As an Elliottician I look at charts every single day of the week trying to evaluate and find little edges that can make the difference.
Presently I think the markets are at inflection point that should decide the next strong trade.
If we use the ES e-mini contract as a proxy for the US stock markets, we can also see how it has moved opposite virtually tick-tick to the DX (US$) and the USDCAD forex pair.
But I am more interested in what the moves are actually doing from the September 14th lows (ES would be a high).I currently see a 3 wave move on the DX and USDCAD, and likely wise I see a 3 wave decline on the ES.
A 3 wave move is considered a corrective move in an ongoing trend, hence why at this juncture I think if the US$ reverses, we should see the other 2 markets ES move to the upside and USDCAD move to the downside.
Because of where the DX and USDCAD are situated, it's important for stock traders to monitor those 2 markets as they will likely decide the trend of the US markets.
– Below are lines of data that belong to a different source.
O 8.201 7.493 -3.241
O 11.842 10.01 -3.24
O 6.786 10.07 -3.243
O 6.377 5.029 -2.874
O 5.954 2.429 -2.379
O 0.778 2.511 -2.418
O 9.141 5.091 -2.358
O 4.034 5.053 -2.31
O 10.727 7.475 -2.289
O 9.325 10.035 -2.29
O 5.631 7.657 -2.117
V 5.263 3.883 -1.655
V 9.815 3.733 -1.55
Ho 2.542 1.363 -1.397
Ho 12.526 6.186 -1.378
Ho 2.478 6.251 -1.378
Ho 7.359 6.298 -1.417
V 10.018 8.751 -1.385
V 4.86 8.983 -1.147
O 3.963 3.063 -0.729
O 11.141 4.438 -0.683
O 8.718 8.029 -0.5
O 8.724 3.009 -0.417
O 6.258 4.524 -0.379
O 3.728 7.776 -0.419
O 6.33 9.574 -0.432
O 1.297 2.374 0.053
O 13.749 5.13 0.066
O 8.738 5.515 0.44
O 3.712 5.446 0.567
O 6.321 6.978 0.554
Ho 7.511 3.756 1.391
V 5.009 6.202 1.4
O 4.224 2.554 2.21
O 5.736 4.941 2.315
O 6.733 2.511 3.147

One interstitial Ho atom (Ho11O40V10, charge +3), loosely relaxed in r2SCAN:
61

As the DX and USDCAD pushes higher up, US stocks markets push lower.
But as mentioned, if the bounces in USDCAD and DX remain as a 3 wave move, that should be a corrective move in the current downtrends, hence why a potential turning point I suspect is at hand and if traders are not watching carefully they might get caught napping.
USDCAD
If we take a close look at the advance we can clearly see that it's a 3 wave advance (so far), its hit a technical measured target where the 2nd advance is equal to the 1st advance.
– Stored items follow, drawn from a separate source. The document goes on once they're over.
Relaxed structures: Os(0001) on Y2SiO5(001) (X2 oxyorthosilicate structure)

The metal film is strained to fit the substrate, and the learned potential PET-MAD placed it. DFT then relaxed the substrate's upper half and the film's two nearest planes, with the rest of the film rigid.

The substrate's slab alone (40 O, 8 Si and 16 Y atoms), relaxed in r2SCAN+rVV10:
64
Lattice="-5.1204 -6.0694 0 10.7612 -6.0694 0 0 0 27.4077" pbc="T T F"
O 1.814 -6.316 5.5
O 9.755 -6.316 5.5
Y 4.06 -7.128 5.669
Y 1.24 -1.059 5.669
O 4.985 -9.04 5.752
O 2.164 -2.97 5.752
O -3.149 -5.138 6.25
O 4.791 -5.138 6.25
Y 3.616 -10.495 6.514
O -0.164 -7.99 6.462
O 7.777 -7.99 6.462
Y 0.795 -4.426 6.514
Si 1.278 -7.388 6.63
Si 9.219 -7.388 6.63
O 2.528 -8.464 6.711
O -0.293 -2.395 6.711
Y 6.379 -9.077 7.683
Si -2.506 -5.522 7.696
Si 5.435 -5.522 7.696
Y 3.559 -3.008 7.683
O -2.897 -7.14 7.769
O 5.044 -7.14 7.769
O -0.93 -5.231 7.824
O 7.011 -5.231 7.824
O 1.5 -6.542 8.027
O 9.441 -6.542 8.027
O 4.325 -9.807 8.432
O 1.505 -3.737 8.432
O -3.4 -4.798 8.832
O 4.541 -4.798 8.832
Y 3.204 -7.774 9.018
Y 0.383 -1.705 9.018
Y 0.479 -5.25 9.632
Y 8.42 -5.25 9.632
O -0.974 -8.387 9.757
O 6.967 -8.387 9.757
O 2.138 -9.334 10.244
O -0.683 -3.265 10.244
O 2.153 -6.521 10.629
O 10.094 -6.521 10.629
O 4.574 -7.855 10.864
Si -1.778 -7.601 10.919
Si 6.163 -7.601 10.92
O -1.372 -5.986 10.855
O 6.569 -5.986 10.855
O 1.754 -1.785 10.864
Y -2.737 -4.023 10.982
Y 5.204 -4.023 10.982
Si 5.205 -11.775 12.038
O 3.961 -10.69 11.966
Si 2.385 -5.705 12.038
O 1.14 -4.621 11.966
Y 2.85 -8.681 12.167
O -4.108 -5.124 12.223
O 3.832 -5.124 12.223
Y 0.03 -2.611 12.167
O -1.059 -8.02 12.324
O 6.882 -8.02 12.324
O -1.325 -4.092 12.905
O 6.616 -4.092 12.905
Y -0.396 -6.001 12.951
Y 7.545 -6.001 12.951
O 1.839 -6.786 13.157
O 9.78 -6.786 13.157

The strained film alone (60 Os atoms), relaxed in r2SCAN+rVV10:
60
Lattice="-5.1204 -6.0694 0 10.7612 -6.0694 0 0 0 27.4077" pbc="T T F"
Os 6.921 -9.989 15.342
Os 4.086 -9.584 15.342
Os 1.251 -9.179 15.342
Os 8.627 -7.965 15.342
Os 5.793 -7.561 15.342
Os 2.957 -7.156 15.342
Os 0.123 -6.751 15.342
Os -2.712 -6.347 15.342
Os 10.334 -5.942 15.342
Os 7.499 -5.538 15.342
Os 4.664 -5.133 15.342
Os 1.829 -4.728 15.342
Os -1.006 -4.324 15.342
Os 3.536 -2.705 15.342
Os 0.701 -2.301 15.342
Os 5.408 -10.492 17.436
Os 2.573 -10.087 17.436
Os 7.115 -8.468 17.436
Os 4.28 -8.064 17.436
Os 1.445 -7.659 17.436
Os -1.39 -7.255 17.436
Os 8.822 -6.445 17.436
Os 5.987 -6.041 17.436
Os 3.152 -5.636 17.436
Os 0.317 -5.231 17.436
Os -2.518 -4.827 17.436
Os 4.859 -3.613 17.436
Os 2.024 -3.208 17.436
Os -0.811 -2.804 17.436
Os 0.896 -0.781 17.436
Os 6.925 -9.994 19.582
Os 4.09 -9.589 19.582
Os 1.255 -9.184 19.582
Os 8.632 -7.97 19.582
Os 5.797 -7.566 19.582
Os 2.962 -7.161 19.582
Os 0.127 -6.757 19.582
Os -2.708 -6.352 19.582
Os 10.339 -5.947 19.582
Os 7.504 -5.543 19.582
Os 4.669 -5.138 19.582
Os 1.834 -4.733 19.582
Os -1.001 -4.329 19.582
Os 3.541 -2.71 19.582
Os 0.706 -2.306 19.582
Os 5.411 -10.533 21.738
Os 2.576 -10.129 21.738
Os 7.118 -8.51 21.738
Os 4.283 -8.105 21.738
Os 1.448 -7.701 21.738
Os -1.387 -7.296 21.738
Os 8.825 -6.487 21.738
Os 5.99 -6.082 21.738
Os 3.155 -5.678 21.738
Os 0.32 -5.273 21.738
Os -2.515 -4.868 21.738
Os 4.862 -3.654 21.738
Os 2.027 -3.25 21.738
Os -0.808 -2.845 21.738
Os 0.899 -0.822 21.738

A 3 wave bounce is important to Elliotticians as not only does it suggest a corrective ABC bounce, the next potential trade is a complete reversal of the move, if the USDCAD pair reverses, then the likely- hood is ES/SPX will reverse to the upside, as seen in the above chart as they are virtually trading tick-tick opposite each other.
You can also see how it's contained via a corrective channel, that's another key characteristic of a corrective wave.
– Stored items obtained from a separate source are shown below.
Ti 2.752 -0.001 -7.031
N 5.408 -0.001 -6.993
Al 7.333 -0.001 -6.97
N 12.757 -6.1 -5.393
N 7.874 -3.039 -5.396
Al 4.883 -6.099 -5.28
N 8 -6.098 -5.257
Al 9.886 -6.096 -5.256
N 3.118 -3.042 -5.26
Al 5.003 -3.044 -5.259
Al 9.766 -3.041 -5.277
Al 0.071 -0.001 -5.254
Al 4.909 -0.001 -5.17
N 7.945 -0.001 -5.227
N 3.082 -0.001 -4.939
Al 2.496 -4.551 -4.379
N 5.496 -4.595 -4.364
Al 7.378 -4.588 -4.376
N 10.379 -4.544 -4.361
N 5.474 -7.59 -4.34
Al 7.364 -7.552 -4.264
N 10.408 -7.603 -4.326
Al 12.268 -7.632 -4.341
Al 2.482 -1.588 -4.267
N 5.526 -1.537 -4.329
Al 7.385 -1.508 -4.343
N 10.358 -1.549 -4.338
Al 4.955 -7.625 -2.563
Al 9.841 -7.589 -2.563
Al 4.96 -4.563 -2.588
Al 9.842 -4.576 -2.585
Al 4.958 -1.55 -2.567
Al 9.839 -1.515 -2.56
N 12.808 -7.75 -2.494
N 7.922 -7.43 -2.45
N 7.926 -4.679 -2.539
N 3.043 -4.46 -2.542
N 3.039 -1.709 -2.453
N 7.927 -1.389 -2.497
N 5.708 -6.083 -1.736
B 7.358 -6.068 -1.71
N 10.436 -6.077 -1.71
Al 12.273 -6.09 -1.7
B 2.475 -3.071 -1.713
N 5.553 -3.062 -1.713
N 10.591 -3.056 -1.733
Al 7.39 -3.049 -1.703
N 0.68 -0.001 -1.716
Al 2.519 -0.001 -1.704
N 5.706 0 -1.741
B 7.351 -0.001 -1.714
N 7.862 -6.037 -0.177
N 2.979 -3.103 -0.18
N 7.893 -0.001 -0.137
Al 9.762 -6.089 0
Al 4.88 -3.05 -0.003

A periodic cell (Al42B5N48Ti, charge +1), relaxed in DD-RSH-CAM:
96
Lattice="9.7657 0 0.0055 4.8829 -9.1373 0.0027 -0.0177 0 -10.5579" pbc="T T T"
Al 5.001 -6.083 -10.544
N 12.897 -6.096 -10.538
Al 9.884 -3.056 -10.541
N 8.014 -3.044 -10.54
N 3.12 -0.001 -10.521
Al 5.006 -0.001 -10.542
Al 7.362 -7.593 -9.724
N 10.385 -7.585 -9.664
Al 12.254 -7.587 -9.673
Al 2.482 -4.622 -9.651
N 5.502 -1.553 -9.666
Al 7.37 -1.553 -9.676
Al 2.479 -1.547 -9.726
N 5.483 -7.634 -9.634
N 10.367 -4.595 -9.628
N 5.485 -4.544 -9.63
Al 7.365 -4.518 -9.648
N 10.367 -1.505 -9.632
Al 4.88 -7.568 -7.878
Al 9.915 -7.565 -7.889
N 7.994 -7.527 -7.918
Al 4.947 -4.592 -7.858
Al 9.83 -4.548 -7.855
N 3.112 -1.613 -7.921
Al 5.032 -1.574 -7.891
Al 9.762 -1.572 -7.876
N 12.747 -7.492 -7.801
N 3.031 -4.749 -7.798
N 7.915 -4.392 -7.795
N 7.863 -1.647 -7.804
N 5.538 -6.102 -6.996
N 10.595 -6.068 -6.999
B 12.214 -6.089 -6.995
Al 7.374 -5.997 -6.979
Al 2.491 -3.142 -6.982
N 5.712 -3.07 -7.003
B 7.331 -3.05 -6.997
N 10.421 -3.037 -6.993
N 0.656 -0.001 -7.018
Ti 2.573 -0.001 -7.014
N 5.45 -0.001 -6.991
Al 7.345 -0.001 -6.976
N 12.75 -6.096 -5.402
N 7.867 -3.044 -5.405
Al 4.88 -6.093 -5.275
N 8.009 -6.096 -5.255
Al 5.011 -3.053 -5.251
N 3.127 -3.044 -5.257
Al 9.762 -3.046 -5.272
Al 9.894 -6.086 -5.248
Al 0.059 -0.001 -5.213
N 3.043 -0.001 -5.161
Al 4.947 -0.001 -5.199
N 7.962 -0.001 -5.243
N 5.499 -4.598 -4.361
Al 7.379 -4.592 -4.362
Al 2.497 -4.547 -4.365
N 10.382 -4.54 -4.358
N 5.489 -7.595 -4.349
N 10.39 -7.616 -4.335
Al 12.261 -7.632 -4.346
Al 7.369 -7.535 -4.278
Al 2.486 -1.604 -4.281
N 5.508 -1.522 -4.337
Al 7.378 -1.507 -4.348
N 10.372 -1.544 -4.346
Al 4.957 -7.625 -2.562
Al 9.853 -7.592 -2.558
Al 4.966 -4.561 -2.582
Al 9.848 -4.578 -2.579
Al 4.97 -1.546 -2.56
Al 9.841 -1.514 -2.56
N 12.81 -7.745 -2.51
N 7.931 -7.465 -2.476
N 7.929 -4.693 -2.526
N 3.047 -4.446 -2.529
N 3.048 -1.675 -2.479
N 7.928 -1.394 -2.512
N 5.718 -6.088 -1.735
B 7.351 -6.074 -1.713
N 10.44 -6.08 -1.713
Al 12.276 -6.089 -1.702
B 2.469 -3.066 -1.716
N 5.558 -3.058 -1.715
Al 7.393 -3.05 -1.705
N 10.601 -3.05 -1.732
N 0.675 0 -1.715
Al 2.51 -0.001 -1.697
N 5.715 0 -1.737
B 7.348 -0.001 -1.722
N 7.871 -6.058 -0.147
N 2.988 -3.083 -0.15
N 7.88 -0.001 -0.131
Al 9.772 -6.08 -0.008
Al 4.89 -3.059 -0.011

So currently we have a 3 wave bounce that has hit a measured fibbo target, it's inside a corrective channel, so all that is missing is a strong reversal under the red line to confirm the move is complete.
DX
Now if we take a look at the DX (US$), we can see its failed to reached its 1x1 fibbo target, and we can also see its still contained inside a parallel channel, which currently suggests it's a corrective and in 3 waves.
I tend to favor the advance in both USDCAD and DX as a corrective advance, whilst the DX is under 80.50 (daily resistance), I think the market will eventually reverse, which in turn should see risk markets push higher.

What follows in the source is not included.